=== GIVEN PASSAGE ===
I am importing into a Delta lake external data through an entity that has approximately 20M rows. Not huge but ok. The issue is the key to this data set is a guid, so using the normal Delta Merge operation it is notoriously inefficient as key is in effect unstructured. The merge currently takes 20 mins.
There is a creation date field as part of the entity structure so I have been playing around with partitioning the entity using year, month and day to try and optimise performance..
Table structure
.....
source_system_modified_datetime TIMESTAMP ,
__modified_timestamp TIMESTAMP,
year INT ,
month INT,
day INT
)
USING delta
LOCATION '/mnt/align/delta/entity'
PARTITIONED BY ( year, month, day)
relevant part of the merge statement:
%sql
--Merge
MERGE INTO crm_entity_aligned AS target
USING stg_entity AS source
ON (
(target.year = source.year
AND target.month = source.month
AND target.day = source.day )
AND target.entity_guid = source.entity_guid
)
WHEN MATCHED AND (
.......further conditions
I was attempting to try to use the creation date to narrow the search pattern before the guid part of the query was actioned, if that makes sense. Currently I have not been able to make any improvements in the merge time..
Has anyone else got a better working approach that they have used for this issue ? Is there another way to structure the MATCH part of the merge statement ? Is there an alternative PARTITION approach or even another way to get the merge operation time back to a reasonable level , say 3mins....
Any answers appreciated... Richard
===
* [TASKS TO COMPLETE]
1. List the columns on which the Delta merge post compares target with source in the ON clause of its merge statement.
2. In one or two sentences, explain why the normal Delta Merge operation is described as notoriously inefficient for the data set in the Delta merge post.
3. According to the Delta merge post, how long does the merge currently take?
=== EXERCISE DATA ===
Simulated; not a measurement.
{"formula": "NbMn2", "space_group": "P6_3/mmc", "property": "relaxed structure and ground state", "method": {"name": "rVV10", "program": "VASP 6.6.1", "in_general": "The crystal is relaxed with density functional theory in VASP, a plane-wave PAW code, using rVV10, a nonlocal van der Waals functional, with spin. DFT starts from a learned potential's guess (PET-MAD or PET-OMat) where that lies near the starting structure, and from the starting structure too where the guess goes far. A few collinear magnetic orders are tried wherever a moment survives, and the relaxation keeps the starting symmetry unless such an order lowers it. All this is at 0 K, for perfectly ordered crystals, without zero-point energy, spin–orbit coupling or a Hubbard U. VASP gives the energies, forces and stresses, and our own optimiser moves the atoms and the cell, with the stress corrected for the finite cutoff.", "caveats": ["This functional's exchange is a GGA's, which makes a magnetic insulator's gap far too narrow, or closes it. In our test rev-vdW-DF2 gave NiCl₂ 1.0 eV, where HSE06 gave 4.2."]}, "notes": ["This functional's exchange is a GGA's, which makes a magnetic insulator's gap far too narrow, or closes it. In our test rev-vdW-DF2 gave NiCl₂ 1.0 eV, where HSE06 gave 4.2."], "values": {"volume_Å3_per_atom": 13.42, "density_g_per_cm3": 8.36, "formation_energy_eV_per_atom": -0.196, "band_gap_eV": 0.0, "magnetic_order": "antiferromagnetic", "net_spin_moment_μB_per_formula_unit": 0.0, "largest_atomic_spin_moment_μB": 0.82}, "structure": {"cell": {"a": 4.836, "c": 7.951}, "sites": [["Nb", "4f", "1/3", "2/3", 0.0633], ["Mn", "2a", 0, 0, 0], ["Mn", "6h", 0.8288, 0.6576, 0.25]], "relaxed_in": "rVV10", "starting_structure": "a calculated one from the Materials Project", "before_relaxation": {"space_group": "P6_3/mmc", "cell": {"a": 5.088, "c": 7.937}, "sites": [["Nb", "4f", "1/3", "2/3", 0.0601], ["Mn", "2a", 0, 0, 0], ["Mn", "6h", 0.8302, 0.6604, 0.25]]}}, "notes_on_the_results": {"notes": ["Relaxed NbMn₂: space group P6_3/mmc, 12 atoms in the primitive cell, 13.42 Å³ per atom, 8.36 g/cm³", "Neighbours: Nb has 12 Mn at 2.84 Å and 4 Nb at 2.97 Å. Mn1 has 6 Mn at 2.45 Å and 6 Nb at 2.84 Å [icosahedron]. Mn2 has 6 Mn (2 at 2.35, 2 at 2.45 and 2 at 2.48 Å) and 6 Nb at 2.84 Å [icosahedron].", "Formation energy: −0.196 eV per atom, from bcc Nb (space group Im-3m) and antiferromagnetic γ-Mn (space group I4/mmm, not its usual form).", "Magnetism: antiferromagnetic, with no net moment. Spins are opposed in 2/3 of the Mn2–Mn2 pairs at 2.35 Å and in none of the Mn1–Mn2 pairs at 2.45 Å. The moments within atomic spheres, whose radii are about 0.4 of each atom's shortest bond and so grow with it, are Mn1 ±0.82; Mn2 ±0.63 and ±0.41 μB. DFT often gives a metal weak moments that the real one lacks, so these may not be real.", "This is the lowest state found from 34 collinear starts. On the structure relaxed from parallel spins, rougher runs with fewer k-points give the states these energies in meV per Mn, by the share of pairs that are opposed: this order (2/3 of Mn2–Mn2 at 2.35 Å, none of Mn1–Mn1 at 3.96 Å, 2/3 of Mn2–Mn2 at 4.19 Å and none at 4.21 Å), −3.5; parallel (0.1 μB on Mn), 0; parallel (0.3 μB on only 5/8 of the Mn), 0.0. With each relaxed and with the full k-points, this state lies 5.1 meV per Mn below parallel spins. The list leaves out further states, from +0.1 up.", "This order strains the crystal by up to 0.3% and shifts atoms by up to 0.01 Å, which is averaged out in the structure above.", "Band gap (rVV10): none, so it is a metal. The density of states at the Fermi level, averaged over about 0.1 eV, is 1.33 per eV per atom."]}, "run_times": {"this_calculation": ["VASP, rVV10 single point, 34 runs (12 atoms): from 2.4 min (48 k-points, spin-polarised, light settings) to 28 min (196 k-points, spin-polarised, light settings) on 16 vCPUs, summing to 5.6 h.", "VASP, rVV10 single point, 9 runs (24 atoms, spin-polarised): from 13 min to 2.8 h (both of those: 96 k-points, light settings) on 32 vCPUs, summing to 6.3 h.", "The learned potential PET-OMat, finite-difference Hessian to precondition DFT's relaxation, 9 runs: from 8 s to 13 s (both of those: 12 atoms) on 4 vCPUs, summing to 93 s.", "VASP, rVV10 relaxation, 6 runs (12 atoms, 144 k-points, spin-polarised): from 18 min (5 steps) to 55 min (10 steps) on 16 vCPUs, summing to 3.6 h.", "VASP, rVV10 relaxation, 3 runs (24 atoms, spin-polarised): from 98 min (60 k-points, 9 steps) to 6.4 h (160 k-points, 6 steps) on 32 vCPUs (Intel Xeon), summing to 13 h.", "VASP, rVV10 single point with band energies (24 atoms, 160 k-points, bands at 87 k-points, spin-polarised): 73 min on 32 vCPUs (AMD EPYC).", "Together these used 793 vCPU-hours."]}}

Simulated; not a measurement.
{"formula": "Sr2SnO4", "space_group": "P4_2/ncm", "property": "surface energy and band edges", "of": {"face": "(1 1 0)", "terminations": ["Sr2SnO4, with O at 1.74 Å beneath it as cut", "O, with Sr at 0.20 Å beneath it as cut"]}, "method": {"name": "r²SCAN on a slab, with HSE06 for the band edges that are marked so", "program": "dft", "known_error": "In our tests on ten faces, ionisation energies were on average 0.4 eV off in HSE06 and 0.8 in r²SCAN, and up to 1.1 and 1.7 too low (MgO), and seven faces' affinities 0.3 and 0.4 eV off on average, and up to 0.9 and 1.2; the surface energy is untested."}, "notes": ["The band edges are the crystal's own, and leave out the face's states in the gap, which either side may hold.", "The slab's two sides differ, so its energy and stress are their means, and any pair of numbers is in the order of the terminations.", "The slab is bare and stoichiometric. A learned potential (PET-OMat) chose its cut and starting positions, from which r²SCAN relaxed it, with its middle held. A reconstruction may have been missed.", "The values leave out spin–orbit coupling.", "The remaining notes are on the crystal's structure and ground state.", "The gap in r²SCAN is typically 20 to 30% too narrow, by our tests."], "values": {"mean_surface_energy_J_per_m2": 1.08, "ionisation_energy_eV": [4.97, 5.03], "electron_affinity_eV": [1.35, 1.41], "ionisation_energy_hse06_eV": [5.65, 5.71], "electron_affinity_hse06_eV": [1.08, 1.14], "filled_surface_states_above_valence_top_eV": 0.45, "empty_surface_states_below_conduction_bottom_eV": 0.63, "mean_tensile_surface_stress_averaged_over_directions_N_per_m": 1.1, "outer_atoms_move_out_from_slab_middle_A": [{"Sr": -0.21, "O": {"least": -0.19, "greatest": 0.07}, "Sn": -0.07}, {"O": -0.33}]}, "structure": {"origin_choice": 2, "cell": {"a": 5.773, "c": 12.502}, "sites": [["Sr", "8i", 0.0116, 0.0116, 0.1468], ["Sn", "4c", 0, 0, 0.5], ["O", "4a", 0.75, 0.25, 0], ["O", "4e", 0.25, 0.25, 0.4753], ["O", "8i", 0.0364, 0.0364, 0.6628]], "relaxed_in": "r²SCAN", "starting_structure": "a calculated one from the Materials Project", "slab": {"atoms": 140, "thickness_A": 20.4, "surface_cell": {"a": 8.16, "b": 12.5, "gamma": 90.0}}}, "ground_state": {"method": "r²SCAN", "program": "dft", "energy_above_hull_meV_per_atom": 0, "magnetic_order": "none"}, "notes_on_the_results": {"notes": ["The cut breaks 15.7 Sr–O (2.62 to 2.90 Å) and 3.9 Sn–O (2.04 to 2.06 Å) bonds per nm², besides 7.8 Sr–O (3.17 Å) contacts, for the two new faces together.", "The remaining notes are on the crystal's structure and ground state.", "The crystal's relaxation began in space group Pccn with 28 atoms in the primitive cell, and ended within 0.03 Å of the higher symmetry of space group P4_2/ncm."]}, "run_times": {"this_property": ["The learned potential PET-OMat, first guess at the structure, which DFT may not use (28 atoms): 16 s on 4 vCPUs (AMD EPYC).", "The learned potential PET-OMat, screening and relaxations of candidate slabs, 4 runs: from 2.4 min (at most 128 atoms, 1 face) to 13 min (at most 128 atoms, 11 faces) on 16 vCPUs (AMD EPYC), summing to 22 min.", "r²SCAN relaxation in a fixed cell, 6 runs (cell with vacuum): from 16 s (28 atoms, 9 k-points, 4 steps) to 2.1 min (140 atoms, 4 k-points, 6 steps) on 16 vCPUs (AMD EPYC), summing to 5.8 min.", "r²SCAN single point, 6 runs: from 19 s (28 atoms, 9 k-points, cell with vacuum) to 53 s (56 atoms, 3 k-points, cell with vacuum) on 4 vCPUs (AMD EPYC), summing to 3.2 min.", "r²SCAN single point, 7 runs (cell with vacuum): from 27 s (56 atoms, 8 k-points) to 2.5 min (140 atoms, 6 k-points) on 16 vCPUs (AMD EPYC), summing to 8.1 min.", "r²SCAN single point with band energies, 3 runs (cell with vacuum): from 65 s (56 atoms, 16 k-points, bands at 28 k-points) to 5.8 min (140 atoms, 6 k-points, bands at 14 k-points) on 16 vCPUs (AMD EPYC), summing to 9.9 min.", "r²SCAN single point with band energies (28 atoms, 18 k-points, bands at 1 k-point): 17 s on 4 vCPUs (AMD EPYC).", "HSE06 single point with band energies (28 atoms, 18 k-points, bands at 1 k-point): 33 s on 16 vCPUs (AMD EPYC).", "HSE06 single point, 3 runs (cell with vacuum): from 3.5 min (28 atoms, 9 k-points) to 24 min (84 atoms, 2 k-points) on 16 vCPUs (AMD EPYC), summing to 36 min.", "Together these used 22 vCPU-hours.", "These runs were for 3 cuts of its faces together."]}}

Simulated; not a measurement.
{"formula": "Bi2O2(SO4)", "space_group": "C2/c", "property": "point defect", "of": {"defect": "Zr on Bi's site"}, "method": {"name": "HSE06 supercell at one k-point, with the atoms held where r²SCAN left them after a search in PBEsol, and corrected for its size", "program": "VASP 6.6.1, with our DFT code for the band gap and the permittivities, and pydefect 0.10.1 for the correction", "known_error": "Twenty donors' levels were 0.13 eV from measured ones on average, but the eight deeper than 0.1 eV were 0.3 off and the worst 1.2."}, "notes": ["Charges from +1 to −1 were calculated, in a supercell of 90 atoms whose images lie 9.5 Å apart. There, at one mean-value k-point, away from Γ, VASP relaxed nine defect structures with PBEsol, and then, with r²SCAN, the best at each charge that the defect held. A relaxation stops, often at its first step in the second functional, once it is predicted to gain under 4 meV more in the first or 8 meV in the second, and that gain is counted. One that runs out of steps may have up to 50 meV left. The size correction (after Kumagai and Oba) uses a static permittivity of 23 to 59 by axis.", "In such a compound of Bi, HSE06's gap may be too wide as well as too narrow, and the levels' depths err with it.", "The remaining notes are on the crystal's structure and ground state.", "With spin–orbit coupling a gap in r²SCAN is usually too narrow, so it needn't be nearer the real one than the gap without."], "caution": "Some of these results are doubtful; see the notes after them.", "structure": {"cell": {"a": 14.227, "b": 4.229, "c": 8.191, "beta": 106.66}, "sites": [["Bi", "8f", 0.1678, -0.0115, 0.0833], ["S", "4e", 0, 0.4499, 0.25], ["O", "8f", 0.0084, 0.246, 0.4006], ["O", "8f", 0.09, 0.3561, 0.7826], ["O", "8f", 0.248, 0.4735, 0.622]], "relaxed_in": "r²SCAN", "starting_structure": "a calculated one from the Open Quantum Materials Database"}, "values": {"host_band_gap_eV": 4.04, "stable_charges": [1, -1], "transition_levels": [{"charges": "+1/-1", "above_valence_band_eV": 3.38, "below_conduction_band_eV": 0.66}]}, "ground_state": {"method": "r²SCAN", "program": "our DFT code", "energy_above_hull_meV_per_atom": 0, "magnetic_order": "none"}, "notes_on_the_results": {"notes": ["VASP then ran HSE06 on four of the defect's structures and on the perfect cell, with the atoms held. Those are the states that were stable in r²SCAN or might become so, and the hybrid hasn't tested any other charge. The valence-band top is the perfect cell's highest level, moved by r²SCAN's step from its k-point to the true top, and the gap of 4.0 eV is HSE06's by our DFT code. These values leave out spin–orbit coupling, which narrows the ground state's gap by 0.65 eV.", "As the Fermi level rises through the gap, the defect's charge goes from +1 to −1. (+1/−1) lies 3.38 eV above the valence-band top and 0.66 eV below the conduction-band bottom. It takes more than one electron at once (negative U), and there the charge 0 lies 0.38 eV higher.", "Counting from the valence-band top, the study from r²SCAN's energies, in the same gap, has (+1/−1) at 3.47 eV.", "At a charge of +1, it has 7 O at 2.12 to 2.65 Å, where Bi had 6 O at 2.24 to 2.65 Å, and 2 O atoms have moved 0.6 to 0.7 Å towards the defect's site. At a charge of −1, it has 7 O at 2.04 to 2.44 Å, where Bi had 6 O at 2.24 to 2.65 Å, and lies 0.3 Å off the site, and 2 O atoms have moved 0.6 to 0.7 Å towards the defect's site.", "Where Zr has a partly filled d or f shell, its levels are less sure, since its structures and spins are r²SCAN's, and a hybrid too can misplace such a shell. At a charge of −1 the extra electrons spread widely from each of the search's usual starting structures that settled in PBEsol, whose conduction band lies too low. So four distorted starting structures were relaxed again at a k-point where that band lies 0.32 eV higher. The lowest structure that kept those electrons localised was relaxed in r²SCAN at the usual k-point, and kept them there too.", "Places off the site weren't searched at a charge of +1, and so small an ion may lie lower at one. Only the nearest neighbours are listed, so longer bonds may be left out.", "The remaining notes are on the crystal's structure and ground state.", "Without spin–orbit coupling, a wide gap in r²SCAN of an oxide of Bi is typically within about 10% of the measured edge of absorption."]}, "run_times": {"this_property": ["Our DFT code, r²SCAN single point (18 atoms, 36 k-points): 14 s on 4 vCPUs (Intel Xeon Platinum 8259CL).", "Our DFT code, HSE06 single point with band energies (18 atoms, 25 k-points, bands at 5 k-points): 57 s on 16 vCPUs (AMD EPYC).", "Our DFT code, r²SCAN single point with band energies (18 atoms, 80 k-points, bands at 4 k-points): 14 s on 4 vCPUs (AMD EPYC).", "Our DFT code, r²SCAN DFPT Γ-point phonons, permittivity and Born charges with their ground state (18 atoms, 36 k-points, further k-points of its own for the field's response): 30 s on 16 vCPUs (AMD EPYC).", "Our DFT code, r²SCAN DFPT Γ-point phonons with their ground state (18 atoms, 144 k-points): 60 s on 16 vCPUs (AMD EPYC).", "pydefect, finite-size charge corrections, 19 runs: 2 to 4 s each on 4 vCPUs, summing to 56 s.", "Its runs, timed or not, include those on the perfect crystal, and the semilocal search for the defect's structures."]}}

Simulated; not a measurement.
{"material": "amorphous W₇₄N₂₁Al₅", "nominal_atomic_percent": {"Al": 5.0, "N": 21.0, "W": 74.0}, "how_its_cells_were_made": "The learned potential PET-MAD-S 1.6 cooled 6 melts of about 100 atoms (starting temperature 4400 to 4500 K) at 96 to 290 K/ps, with its pressure corrected to DFT's, to 45% of their starting temperature, and then to 300 K in a few ps. VASP, in r²SCAN at one k-point, without spin, then relaxed each glass's atoms and volume at 0 K. Springs keep nitrogen atoms from pairing while a cell is hot, so a real melt might lose that nitrogen as gas. So fast a quench leaves more disorder than a real glass has, and the composition may really crystallise or unmix.", "cells": 6, "density": {"method": "The volume that VASP's r²SCAN gave after the learned potential's quench.", "known_error": "Against 31 measured amorphous metals it was 3% high on average, and its root-mean-square error in a change was 9%.", "g_per_cm3": 16.2}, "resistivity": {"method": "Calculated by the Kubo–Greenwood formula, in r²SCAN without spin, by our plane-wave PAW DFT code, at 500 eV on a shifted 3×3×3 mesh. The formula's delta function is broadened to a half-width of 0.1 eV at 1/e of its height. The cells' conductivities are averaged over the axes and then over the cells. The structure is VASP's relaxed one, with no thermal motion, so the temperature enters only by the Fermi function. Spin–orbit coupling, localisation beyond the cell, and a real sample's impurities, voids and surfaces are left out.", "known_error": "It narrowly missed our bar on 93 measured amorphous metals with under 40% of Mn, Fe and Co. It was about 10% low on average, and the root-mean-square error of the logarithm was 26% (32% among films), against 53% for one constant. By a split made afterwards, the 71 that are based on transition metals give 21% against 28%, with 83% of clearly different pairs in the right order, where our bar is 85%. All ten that measure over 300 µΩ cm came out at 0.4 to 0.7 of that. Only one of the 93 held nitrogen, and none was a boride or phosphide of an early transition metal.", "numerical_tests": "In tests on other cells, a 4×4×4 mesh moved seven resistivities by −2 to +7%. In PBEsol, 200 atoms moved three glasses' by about 1%, and raised a better conductor's by 19%. Our own sum on VASP's matrix elements agreed within 3% in three cells, in r²SCAN and PBEsol.", "cautions": ["Some of these results are doubtful; see the notes after them."], "at_300_k_microohm_cm": 187.0, "its_standard_error_over_the_cells": 5.0, "by_cell_microohm_cm": {"1": 191.0, "2": 169.0, "3": 181.0, "4": 196.0, "5": 189.0, "6": 200.0}, "at_other_broadenings_microohm_cm": {"0.05 eV": 204.0, "0.2 eV": 177.0, "0.4 eV": 169.0}, "notes_on_the_results": {"cautions": ["In cells 1, 4, 5 and 6, the program found no broadening at which the conductivity is level at 300 K.", "Among the checked alloys that were calculated at 100 to 200 µΩ cm, one constant did as well as this method (22%), so a small difference from another such alloy may not be real."]}}, "thermal_conductivity": {"method": "The electrons' part is from the same Kubo–Greenwood sums, in r²SCAN without spin, by our plane-wave PAW DFT code. The vibrations' part is by the harmonic theory of Allen and Feldman, in r²SCAN without spin, by our plane-wave PAW DFT code. That relaxed the atoms of cells 1 and 2 again, and found the force constants by perturbation theory, at 500 eV and Γ with the levels smeared by 0.2 eV. They were interpolated to 4×4×4 wavevectors, and the theory's delta function was given a standard deviation of 0.53 meV. The structure is frozen at every temperature. Anharmonicity and the long free paths of sound waves are left out.", "known_error": "It failed our check on 17 totals from laboratories, with a root-mean-square error of the logarithm of 44%, against 42% for a guess from one resistivity for all. Without one paper's three Fe–Sn films, whose values are indirect, those are 27 and 39%. By a split made afterwards, the seven non-magnetic ones, all bulk glasses of Zr or Pd, give 9 and 15%, but are too few to judge by. The electrons' part has the resistivity's error. In five non-magnetic glasses the vibrations' part was 0.4 to 0.8 of what the measured total leaves after the Wiedemann–Franz law. Only room temperature was compared.", "total_at_300_k_w_per_m_k": 4.47, "electrons_part_at_300_k_w_per_m_k": 3.96, "their_lorenz_number_v2_per_k2": 2.46e-08, "vibrations_part_at_300_k_w_per_m_k": 0.51, "total_by_temperature_w_per_m_k": {"100 K": 1.72, "150 K": 2.43, "200 K": 3.12, "250 K": 3.79, "300 K": 4.47, "400 K": 5.85, "500 K": 7.26, "600 K": 8.7}}, "thermopower": {"method": "The same Kubo–Greenwood sums, in r²SCAN without spin, by our plane-wave PAW DFT code.", "known_error": "It isn't converged in the mesh or the broadening, and halving or doubling that flipped its sign in about a third of 270 alloys. In three papers' nine glasses, eight of them based on Ca or Ga, its sign was right, and its root-mean-square error was 4 µV/K, against 6 for guessing zero. It didn't follow their changes with composition.", "at_300_k_microvolt_per_k": -4.9, "its_standard_error_over_the_cells": 1.0, "at_other_broadenings_microvolt_per_k": {"0.05 eV": -4.6, "0.2 eV": -2.2}}, "density_of_states": {"method": "Our sums over the same levels, in r²SCAN without spin, by our plane-wave PAW DFT code, each broadened by exp(−x²/s²) with s = 0.15 eV, and counting both spins.", "known_error": "It wasn't checked against measurements. A measured Sommerfeld coefficient is larger than the bare one, by the electrons' coupling to vibrations and spins.", "at_the_fermi_level_per_ev_and_atom": 0.5, "bare_sommerfeld_coefficient_mj_per_k2_and_mole_of_atoms": 1.2, "by_depth_below_the_fermi_level_per_ev_and_atom": {"0.5 eV": 0.57, "1 eV": 0.67, "1.5 eV": 0.75, "2 eV": 0.81, "2.5 eV": 0.88, "3 eV": 0.88, "3.5 eV": 0.82, "4 eV": 0.71, "4.5 eV": 0.61, "5 eV": 0.54, "5.5 eV": 0.43, "6 eV": 0.4, "6.5 eV": 0.43, "7 eV": 0.46, "7.5 eV": 0.48, "8 eV": 0.41}}, "thermodynamics": {"method": "Our harmonic sums over the modes of cells 1 and 2, in r²SCAN without spin, by our plane-wave PAW DFT code, at constant volume and with no part for electrons or spins.", "known_error": "They weren't checked against measurements. They leave out anharmonicity, expansion, the glass transition and the configurational entropy.", "heat_capacity_j_per_g_k": {"100 K": 0.0999, "150 K": 0.124, "200 K": 0.139, "250 K": 0.149, "300 K": 0.155, "400 K": 0.164, "500 K": 0.168, "600 K": 0.171}, "vibrational_entropy_at_300_k_j_per_k_and_mole_of_atoms": 30.9, "zero_point_energy_mev_per_atom": 43.2}, "notes_on_the_results": {"remarks": ["1 of the 6 melts showed Bragg peaks at first, and ended amorphous only when cooled again, faster."]}, "run_times": ["r²SCAN ground state and Kubo–Greenwood sums in our DFT code, 6 runs (100 atoms): 194 to 226 s each on 16 vCPUs (AMD EPYC).", "r²SCAN relaxation, perturbation theory and Allen–Feldman sums in our DFT code, 2 runs (100 atoms): 600 to 604 s each on 16 vCPUs (AMD EPYC)."]}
===
* [SOLUTIONS TO EACH TASK]
1.
- year
- month
- day
- entity_guid

2. The key to the data set is a guid, so the key is in effect unstructured. This makes the normal Delta Merge operation notoriously inefficient.

3. 20 mins